Symmetry Classes of Spin and Orbital Ordered States in a t_{2g} Hubbard Model on a Two-dimensional Square Lattice

TL;DR

This paper classifies symmetry-broken spin and orbital ordered states in a two-dimensional t_{2g} Hubbard model using group theory, revealing various non-collinear magnetic states as potential ground states.

Contribution

It introduces a group theoretical bifurcation approach to systematically identify symmetry classes of Hartree-Fock solutions in a 2D Hubbard model, including novel non-collinear magnetic orbital states.

Findings

Multiple symmetry-broken solutions bifurcate from the normal state.

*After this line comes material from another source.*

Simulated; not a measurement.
{"material": "a (100) superlattice of rutile TiO₂ and GeO₂, with 7 and 1 planes of cations in turn, stress-free", "wanted": "its energy against competing phases", "series": ["a (100) superlattice of rutile TiO₂ and another oxide, with 7 and 1 planes of cations in turn, stress-free: that oxide changes", "a (hkl) superlattice of rutile TiO₂ and GeO₂, with 7 and 1 planes of cations in turn, stress-free: the layers' plane changes", "a (100) superlattice of rutile TiO₂ and GeO₂, stress-free: the number of planes of each changes"], "method": "Plane-wave PAW DFT in VASP 6.6.1 (a patched build, r10), at 0 K and without spin, in a neutral periodic cell, Ti₁₄Ge₂O₃₂. It has a cutoff of 600 eV, mostly the GW potentials, a correction for Pulay stress, and 24 k-points, moved a quarter of a step off Γ. The learned potential PET-MAD searched for distortions from 34 shaken starts, and PBEsol relaxed its lowest minimum. Each functional relaxed the atoms and the lattice itself, and went on downhill wherever a vibration at Γ was unstable, alone or with a strain, whose stiffness was taken from the learned potential. So only distortions with this cell's period were tried. Each other phase has its own search and relaxations, in a cell and on a k-mesh of its own. HSE06's energies are for the r²SCAN+rVV10 structures, as PBEsol's on a fine k-mesh plus the hybrid's change from it on a coarse one.", "definitions": "A formula unit is that of the undoped host, TiO₂, with its share of any added or missing atoms. Energies have no zero-point or thermal part, and no surfaces. A cell's framework is the bonds of the cations on Ti's sites, up to 1.3 times each one's mean length. The cell counts as its phase while it keeps most of the ideal framework's bonds, gains few others, and keeps roughly its shape, so it may be tilted, distorted, or rebuilt around a dopant. Coordinations are Hoppe's effective ones. Other compounds of these elements, which weren't tried, may lie lower.", "known_errors": ["Against measurements, where the first method is judged by marks that were set beforehand.", "The enthalpy from undoped rutile to anatase, brookite and α-PbO₂-type TiO₂, in r²SCAN+rVV10, PBEsol, the LDA and HSE06: 3 changes are off by 169%, 287%, 240% and 305% of their mean size (mark 50%); the sign is right in 0, 0, 0 and 0 of 3 (mark 100%). That misses.", "No superlattice has a check against measurements.", "No energy of splitting has a check against measurements.", "In four cases, finer k-meshes moved these energies by up to 1.5 meV per formula unit (6% of that difference), and HSE06's by up to 4 meV (1% of that one)."], "a_formula_unit_could_split_into": {"rutile TiO₂": 0.875, "rutile GeO₂": 0.125}, "its energy over the compounds into which it could split, in meV per formula unit": {"r²SCAN+rVV10": 6.1, "PBEsol": 1.5, "LDA": 2.2, "HSE06": 8.1, "methods_agree_on_the_sign": "too close to tell"}, "each_phase_in_r²SCAN+rVV10": {"rutile": {"space_group": "P2/m", "a_b_c_A": [4.569, 4.562, 2.939], "volume_per_formula_unit_A3": 30.63, "mean_bond_A_and_coordination": {"Ti": [1.952, 6.0], "Ge": [1.905, 6.0]}, "framework's_bonds": {"ideal": 96, "lost": 0, "new": 0}, "largest_shift_from_an_ideal_site_A": 0.09, "HSE06_gap_eV": 3.33}, "rutile TiO₂": {"space_group": "P4_2/mnm", "a_b_c_A": [4.584, 4.584, 2.951], "volume_per_formula_unit_A3": 31.0, "mean_bond_A_and_coordination": {"Ti": [1.954, 6.0]}, "framework's_bonds": {"ideal": 48, "lost": 0, "new": 0}, "largest_shift_from_an_ideal_site_A": 0.0, "HSE06_gap_eV": 3.4}, "rutile GeO₂": {"space_group": "P4_2/mnm", "a_b_c_A": [4.404, 4.404, 2.875], "volume_per_formula_unit_A3": 27.87, "mean_bond_A_and_coordination": {"Ge": [1.887, 6.0]}, "framework's_bonds": {"ideal": 48, "lost": 0, "new": 0}, "largest_shift_from_an_ideal_site_A": 0.0, "HSE06_gap_eV": 3.77}}, "run_times": ["a search with the learned potential PET-MAD, 3 runs (24 to 48 atoms): 45 to 176 s each on 16 vCPUs (AMD EPYC).", "PBEsol relaxation in VASP, 3 runs (48 atoms): 1,070 to 2,200 s each on 32 vCPUs (AMD EPYC, Intel Xeon).", "PBEsol forces on displaced atoms in VASP, 13 runs (48 atoms): 810 to 3,628 s each on 32 vCPUs (AMD EPYC, Intel Xeon).", "r²SCAN+rVV10 relaxation in VASP, 2 runs (48 atoms): 3,065 to 4,091 s each on 32 vCPUs (AMD EPYC).", "PBEsol permittivity and Born charges by perturbation theory in VASP, 2 runs (48 atoms): 7,806 to 8,727 s each on 32 vCPUs (AMD EPYC).", "r²SCAN+rVV10 forces on displaced atoms in VASP, 10 runs (48 atoms): 1,528 to 3,031 s each on 32 vCPUs (AMD EPYC, Intel Xeon).", "r²SCAN+rVV10 relaxation under constant forces in VASP (48 atoms): 3,798 s on 32 vCPUs (AMD EPYC).", "r²SCAN+rVV10 levels on a fine mesh in VASP (48 atoms): 1,522 s on 32 vCPUs (Intel Xeon).", "PBEsol relaxation under constant forces in VASP (48 atoms): 1,677 s on 32 vCPUs (AMD EPYC).", "PBEsol levels on a fine mesh in VASP, 2 runs (48 atoms): 828 to 919 s each on 32 vCPUs (AMD EPYC).", "LDA relaxation in VASP, 2 runs (48 atoms): 1,244 to 2,078 s each on 32 vCPUs (AMD EPYC).", "LDA forces on displaced atoms in VASP, 6 runs (48 atoms): 1,488 to 2,352 s each on 32 vCPUs (AMD EPYC, Intel Xeon).", "LDA permittivity and Born charges by perturbation theory in VASP (48 atoms): 6,966 s on 32 vCPUs (AMD EPYC).", "LDA relaxation under constant forces in VASP (48 atoms): 2,161 s on 32 vCPUs (Intel Xeon).", "LDA levels on a fine mesh in VASP (48 atoms): 730 s on 32 vCPUs (AMD EPYC).", "HSE06 single point in VASP, 3 runs (24 to 48 atoms): 557 to 3,522 s each on 32 vCPUs (AMD EPYC, Intel Xeon).", "dielectric-dependent hybrid single point in VASP (48 atoms): 2,427 s on 32 vCPUs (Intel Xeon).", "PBEsol relaxation in VASP, 6 runs (24 atoms): 185 to 577 s each on 16 vCPUs (AMD EPYC, Intel Xeon).", "PBEsol forces on displaced atoms in VASP, 9 runs (24 atoms): 512 to 931 s each on 16 vCPUs (AMD EPYC, Intel Xeon).", "r²SCAN+rVV10 relaxation in VASP, 4 runs (24 atoms): 936 to 1,492 s each on 16 vCPUs (AMD EPYC, Intel Xeon).", "PBEsol permittivity and Born charges by perturbation theory in VASP, 2 runs (24 atoms): 937 to 1,226 s each on 16 vCPUs (AMD EPYC).", "r²SCAN+rVV10 forces on displaced atoms in VASP, 4 runs (24 atoms): 676 to 924 s each on 16 vCPUs (AMD EPYC, Intel Xeon).", "LDA relaxation in VASP, 2 runs (24 atoms): 311 to 877 s each on 16 vCPUs (AMD EPYC).", "LDA forces on displaced atoms in VASP, 2 runs (24 atoms): 286 to 407 s each on 16 vCPUs (AMD EPYC, Intel Xeon).", "PBEsol levels on a fine mesh in VASP, 2 runs (24 atoms): 126 to 295 s each on 16 vCPUs (AMD EPYC, Intel Xeon)."]}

Non-collinear magnetic orbital ordered states can be ground states.

Numerical results support the stability of these states for certain parameters.

Abstract

This paper presents symmetry classes of the Hartree-Fock (HF) solutions of spin and orbital ordered states in a t_{2g} Hubbard model on a two-dimensional square lattice. Using a group theoretical bifurcation theory of the Hartree Fock equation, we obtained many types of broken symmetry solutions which bifurcate from the normal state through one step transition in cases of commensurate ordering vectors Q_0=(0,0), Q_1=(\pi,\pi), Q_2=(\pi,0) and Q_3=(0,\pi). Each broken symmetry state is characterized by the presence of local order parameters(LOP) at each lattice site: quadrupole moment Q=(Q_2^2,Q_{12},Q_{23},Q_{31}), orbital angular momentum l=(l_1,l_2,l_3), spin density s=(s^1,s^2,s^3), spin quadrupole moment Q^{\lambda}=(Q_2^{2\lambda}, Q_{12}^{\lambda},Q_{23}^{\lambda},Q_{31}^{\lambda}) and spin orbital angular momentum l^{\lambda}=(l_1^{\lambda},l_2^{\lambda},l_3^{\lambda}) where \lambda=1,2,3. We performed numerical calculations for some parameter sets. Then we have found that many types of non-collinear magnetic orbital ordered states having LOP:Q^{\lambda} and l^{\lambda} can be the ground state for these parameter sets.